Upmarket and ethical retailer Hotel Chocolat is defying a volatile cocoa market by offering its growers a premium far above current spot market prices. Sue Scott reports

The cocoa growers of St Lucia will do well this year.

The City has developed a taste for chocolate. Hedge fund trader Anthony "Choc Fingers" Ward and his speculator friends drove cocoa prices to a 33-year high of £2,732/tonne last month. But St Lucian suppliers will see an even tidier increase in the premium they're paid by one of the world's most exclusive chocolatiers. They could fetch as much as £3,600 per tonne of beans an eyewatering sum on a Caribbean island where the average wage is just £100/month.

The buyer is Hotel Chocolat the trendy online and high-street retailer whose ethics are as pure as its up to 80%-cocoa couverture.

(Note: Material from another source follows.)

| formula | functional | stretched Si-H bond length in the TS geometry (bond breaking) [angstrom] | transition-state imaginary-mode wavenumber with immobile slab atoms, sign dropped [cm⁻¹] | q_Bader(ads) at the TS [e] | ZPE correction to Ea,fwd [eV] |
|---|---|---|---|---|---|
| SiH2CH3(ads) → SiHCH3(ads) + H(ads) on Si-terminated Mo3Si(110) | rev-vdW-DF2 | 2.34 | 400 | -0.33 | -0.06 |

The hefty price conscience-led chocoholics pay for Hotel Chocolat's super-premium Purist Range is partially founded on a price pledge made to its 80 independent cocoa growers on the island when chief executive Angus Thirlwell set out five years ago in partnership with finance director Peter Harris. It promised to pay 30%-40% above the market price and, despite the current spike, Hotel Chocolat is sticking to its word.

"If you look at the percentage of your costs associated with cocoa in terms of being a retailer and a manufacturer, it's at a manageable level even now," says Thirlwell. "But excessive interest in speculation in cocoa is completely unhelpful. The people it hurts are not the people like Hotel Chocolat, it's the cocoa growers. Having a volatile market in a raw material like that does not provide a good basis for long-term investment and prosperity. What goes up with a sharp spike always comes down and leads to heartache and misery."

Hotel Chocolat is looking to take some of the misery out of the market by upping production at its Cambridge plant and building a "bean-to-bar" factory on its own cocoa estate in St Lucia. It was here that the brand laid down its own rules of ethical engagement with suppliers after Thirlwell opted out of Fairtrade, having decided the movement's "one-size-fits-all" model didn't best suit the cocoa market.

Capital for investment in the new factories, as well as for extending the number of branded high-street outlets currently 40 in the UK and four worldwide was raised through the issue of the first-ever chocolate bond earlier this year. It yielded £3.75m £2.25m better than Thirlwell's worst fears and £1.25m less than his wildest expectations. But it's enough to fund expansion without going to the bank.

Ubiquity is not the aim, however. "We're more interested in quality than quantity," says Thirlwell. "We do not aim to have a massive empire. We are interested in being places where our consumers want us to be. The ceiling in the UK isn't too much above 40 stores. Most of the expansion is going to be concentrated abroad. We've had inquiries from just about every country you can think of."

Hotel Chocolat is many things grower, manufacturer, online seller, retailer with branches in the States and the Middle East, and even Borough Market stall trader since the opening of the Rabot Estate pitch three months ago. With an eponymous hotel opening in December on St Lucia, is there any diversification they won't attempt? "It's not diversification," says Thirlwell. "It's chocolate-led and that takes us into different areas. We're having great fun."